But what happens when the FBI’s target slips their leash? People die:

THE REVELATION THAT an undercover FBI agent encouraged a would-be terrorist to “Tear up Texas” shortly before he opened fire on a “Draw Muhammad” cartoon contest in Garland, Texas, last year raises new concerns about FBI counterterrorism efforts that were already under fire for manufacturing terrorism cases rather than halting them.

According to an affidavit filed in a related case last week, Elton Simpson — one of two men who donned body armor and fired assault weapons before being shot dead by a Garland police officer — had been corresponding with an undercover FBI agent. And in a text message roughly a week before the attack, as they discussed the cartoon contest, the agent had exhorted Simpson to “Tear up Texas.”

It was only a matter of time until this happened. Only a government agency could be so idiotic as to expect that it could go around radicalizing people and not lose control over one of them eventually. Humans are creative creatures and don’t always act as expected. While a majority of the people the FBI targets are pretty dull it only takes one creative individual for the FBI’s strategy to backfire.

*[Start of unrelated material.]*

"Its form was replaced as its site's lowest by a wider search.", "r²SCAN": 168.9, "LAK": 162.4, "HSE06": 179.4}, {"member": "cell 2, site 170, from a wider search", "r²SCAN": 145.0, "LAK": 138.4, "HSE06": 152.8}, {"member": "cell 3, site 111", "r²SCAN": 48.5, "LAK": 48.1, "HSE06": 48.1}, {"member": "cell 3, site 133", "r²SCAN": 375.8, "LAK": 365.1, "HSE06": 397.0}, {"member": "cell 4, site 108", "note": "Its form was replaced as its site's lowest by a wider search.", "r²SCAN": 60.6, "LAK": 61.5, "HSE06": 63.0}, {"member": "cell 4, site 108, from a wider search", "r²SCAN": 59.1, "LAK": 59.8, "HSE06": 61.3}, {"member": "cell 4, site 131", "r²SCAN": 116.8, "LAK": 101.5, "HSE06": 121.9}, {"member": "cell 4, site 163", "r²SCAN": 251.4, "LAK": 242.3, "HSE06": 260.0}, {"member": "cell 4, site 91", "note": "Its form was replaced as its site's lowest by a wider search.", "r²SCAN": 234.5, "LAK": 232.0, "HSE06": 245.4}, {"member": "cell 4, site 91, from a wider search", "r²SCAN": 235.3, "LAK": 227.2, "HSE06": 246.3}, {"member": "cell 5, site 125", "r²SCAN": 239.1, "LAK": 241.0, "HSE06": 252.1}, {"member": "cell 5, site 99", "note": "Its form is shallow in r²SCAN, and may ionise in a larger cell. Its form was replaced as its site's lowest by a wider search.", "r²SCAN": 142.4, "LAK": 148.5, "HSE06": 149.1}, {"member": "cell 5, site 99, from a wider search", "note": "Its form is shallow in r²SCAN, and may ionise in a larger cell.", "r²SCAN": 125.1, "LAK": 130.9, "HSE06": 131.0}, {"member": "cell 6, site 109", "r²SCAN": 67.7, "LAK": 68.1, "HSE06": 69.1}, {"member": "cell 6, site 79", "r²SCAN": 323.6, "LAK": 328.1, "HSE06": 340.0}, {"member": "cell 7, site 116", "note": "Its form is shallow in r²SCAN, and may ionise in a larger cell. Its form was replaced as its site's lowest by a wider search. Its form relaxes to another structure in HSE06.", "r²SCAN": 71.0, "LAK": 71.2, "HSE06": 70.5}, {"member": "cell 7, site 116, from a wider search", "note": "Its form is shallow in r²SCAN, and may ionise in a larger cell.", "r²SCAN": 81.2, "LAK": 81.9, "HSE06": 81.5}, {"member": "cell 7, site 74", "r²SCAN": 98.2, "LAK": 99.4, "HSE06": 99.4}, {"member": "cell 7, site 87", "note": "Its form was replaced as its site's lowest by a wider search.", "r²SCAN": 210.2, "LAK": 206.1, "HSE06": 223.2}, {"member": "cell 7, site 87, from a wider search", "r²SCAN": 214.0, "LAK": 209.2, "HSE06": 226.8}, {"member": "cell 8, site 73", "note": "Its form is shallow in r²SCAN, and may ionise in a larger cell.", "r²SCAN": 480.0, "LAK": 490.2, "HSE06": 522.0}], "agreement": {"margin": 1.0, "all methods": {"on_each_member's_sign": {"agree": 26, "disagree": 0}, "on_each_pair's_order": {"agree": 320, "disagree": 1, "too_close_to_tell": 4}}, "LAK against r²SCAN": {"on_each_member's_sign": {"agree": 26, "disagree": 0}, "on_each_pair's_order": {"agree": 320, "disagree": 1, "too_close_to_tell": 4}, "mean_difference": 0.258, "mean_absolute_difference_as_percent_of_the_mean_size": 2.8, "mean_absolute_difference_in_changes_between_members_as_percent_of_their_mean_size": 4.8}, "HSE06 against r²SCAN": {"on_each_member's_sign": {"agree": 26, "disagree": 0}, "on_each_pair's_order": {"agree": 322, "disagree": 0, "too_close_to_tell": 3}, "mean_difference": 11.0, "mean_absolute_difference_as_percent_of_the_mean_size": 4.9, "mean_absolute_difference_in_changes_between_members_as_percent_of_their_mean_size": 6.2}}}, {"quantity": "¹¹⁵In's isotropic coupling at the metal with the most spin at charge +1, in MHz", "methods_and_checks": ["Plane-wave PAW DFT in VASP 6.6.1, with the potentials In_d, Ga_d_GW, Zn, O and H, at 450 eV, in a periodic amorphous cell of about 72 metal atoms, made self-consistent at the one k-point (¼, ¼, ¼). Each run begins with a rough one in PBEsol, which in a charged cell gives a BRMIX warning, as it starts from neutral atoms. Every run is a single point at a structure that r²SCAN relaxed in our DFT code, in a cell that a learned potential had quenched. A defect's structure is a minimum from a search about one site. It needn't be the lowest there, nor its charge the stable one. The cell has one defect for about 100 O, and a uniform background cancels any charge. Its O are matched to the perfect film's by the least movement, which also names any vacant site, and a distance from the defect is from the nearest of that site and its H. r²SCAN and LAK are meta-GGAs, and HSE06 is a screened hybrid. A hyperfine coupling, as ESR or ENDOR sees it, is between the cell's one unpaired electron and a nucleus, with the atoms at rest, scalar relativity and no spin–orbit coupling. It has an isotropic (Fermi contact) part and a dipolar one, and its principal values include both. The core's polarisation is included for O, and left out for the metals. The nuclear g-factors are 5.586 for ¹H, −0.758 for ¹⁷O, 1.231 for ¹¹⁵In, 1.344 for ⁶⁹Ga and 0.350 for ⁶⁷Zn, from PySCF's table. An atom's spin is that within its own sphere, so the atoms' spins add up to less than one, and H's small sphere holds only about 37% of a neutral H atom's. The spread is the share of the atoms over which the spin lies, by the participation ratio of their spins' sizes. The pattern's standard deviation is that in field of all the ESR lines together, resolved splittings included, from the couplings of all the cell's In, Ga and H, taken as those isotopes, over all directions, at a g of 2 and in a much greater field. It isn't one line's width, and where one nucleus gives most of it, ESR would see separate lines. In, Ga and Zn count as bonded to O within 2.65, 2.35 and 2.5 Å, and to H within 2.45, 2.2 and 2.25, and H to O within 1.3. Such a form is almost never the stable one, and many sites have none. Of our first 600, 99% lay over the mean of the two neighbouring charges in HSE06, and a neutral H atom by 1.7 to 3.0 eV. In eight small radicals in r²SCAN, each element's largest principal values were on average within 3% of those of PySCF with all electrons. In another, whose spin lies in a p orbital of O, r²SCAN's isotropic part there was 50% too large, and HSE06's 4%. At a Zn with spin in its d shell, the core's term that is left out can exceed the isotropic coupling. In six defects' cells in r²SCAN, four k-points moved the largest isotropic coupling by at most 3%, though in three the gap closed, so a larger cell, which wasn't tried, might not hold the electron so. LAK's and HSE06's values are at r²SCAN's structure, and would differ at their own. No second code has repeated a film. Against the largest principal values at ten nuclei, of interstitial Zn in ZnSe, H in CaF₂, muonium in MgO and the radicals ZnH, GaO and InO, HSE06's median miss was 5%, with eight within 30%, which passes our bars of 15% and three quarters. r²SCAN's was 5%, and LAK's 6%. But the only Ga and In among them, in GaO and InO, were 46 and 68% too small in HSE06, 30 and 44% in r²SCAN, and 10 and 12% in LAK. We found no measured coupling of a vacancy, or in a film."], "members": [{"member": "cell 1, site 124, In 29 (4 O)", "note": "Its form was replaced as its site's lowest by a wider search.", "r²SCAN": 7301.0, "LAK": 7548.0, "HSE06": 7671.0}, {"member": "cell 1, site 124, from a wider search, In 29 (4 O)", "r²SCAN": 7640.0, "LAK": 7858.0, "HSE06": 7983.0}, {"member": "cell 1, site 78, In 0 (5 O)", "r²SCAN": 3961.0, "LAK": 3890.0, "HSE06": 4150.0}, {"member": "cell 3, site 133, In 12 (5 O)", "r²SCAN": 3525.0, "LAK": 3440.0, "HSE06": 3736.0}, {"member": "cell 4, site 163, In 4 (4 O)", "r²SCAN": 1972.0, "LAK": 1949.0, "HSE06": 2042.0}, {"member": "cell 4, site 91, In 15 (4 O)", "note": "Its form was replaced as its site's lowest by a wider search.", "r²SCAN": 2239.0, "LAK": 2234.0, "HSE06": 2349.0}, {"member": "cell 4, site 91, from a wider search, In 15 (4 O)", "r²SCAN": 2102.0, "LAK": 2065.0, "HSE06": 2218.0}, {"member": "cell 5, site 125, In 5 (3 O)", "r²SCAN": 2316.0, "LAK": 2334.0, "HSE06": 2443.0}, {"member": "cell 6, site 79, In 15 (4 O)", "r²SCAN": 3126.0, "LAK": 3180.0, "HSE06": 3287.0}, {"member": "cell 7, site 87, In 10 (4 O)", "note": "Its form was replaced as its site's lowest by a wider search.", "r²SCAN": 2019.0, "LAK": 1979.0, "HSE06": 2148.0}, {"member": "cell 7, site 87, from a wider search, In 10 (4 O)", "r²SCAN": 2056.0, "LAK": 2010.0, "HSE06": 2184.0}, {"member": "cell 8, site 73, In 16 (4 O)", "note": "Its form is shallow in r²SCAN, and may ionise in a larger cell.", "r²SCAN": 4641.0, "LAK": 4753.0, "HSE06": 5054.0}], "agreement": {"margin": 10.0, "all methods": {"on_each_member's_sign": {"agree": 12, "disagree": 0}, "on_each_pair's_order": {"agree": 66, "disagree": 0}}, "LAK against r²SCAN": {"on_each_member's_sign": {"agree": 12, "disagree": 0}, "on_each_pair's_order": {"agree": 66, "disagree": 0}, "mean_difference": 28.5, "mean_absolute_difference_as_percent_of_the_mean_size": 2.2, "mean_absolute_difference_in_changes_between_members_as_percent_of_their_mean_size": 5.6}, "HSE06 against r²SCAN": {"on_each_member's_sign": {"agree": 12, "disagree": 0}, "on_each_pair's_order": {"agree": 66, "disagree": 0}, "mean_difference": 197.0, "mean_absolute_difference_as_percent_of_the_mean_size": 5.5, "mean_absolute_difference_in_changes_between_members_as_percent_of_their_mean_size": 5.9}}}, {"quantity": "⁶⁹Ga's isotropic coupling at the metal with the most spin at charge +1, in MHz", "methods_and_checks": ["Plane-wave PAW DFT in VASP 6.6.1, with the potentials In_d, Ga_d_GW, Zn, O and H, at 450 eV, in a periodic amorphous cell of about 72 metal atoms, made self-consistent at the one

I’m sure the double standards of the legal system will come into play here as well. If you or I were to radicalize somebody and provide them materials and encouragement to perform a terrorist attack we’d be brought up on charges of providing material support to terrorists. So far the FBI hasn’t faced those charges when it radicalizes somebody and provides them a means to perform an attack. Since the FBI is a government agency the law doesn’t apply to it so it will likely face zero consequences for this case as well.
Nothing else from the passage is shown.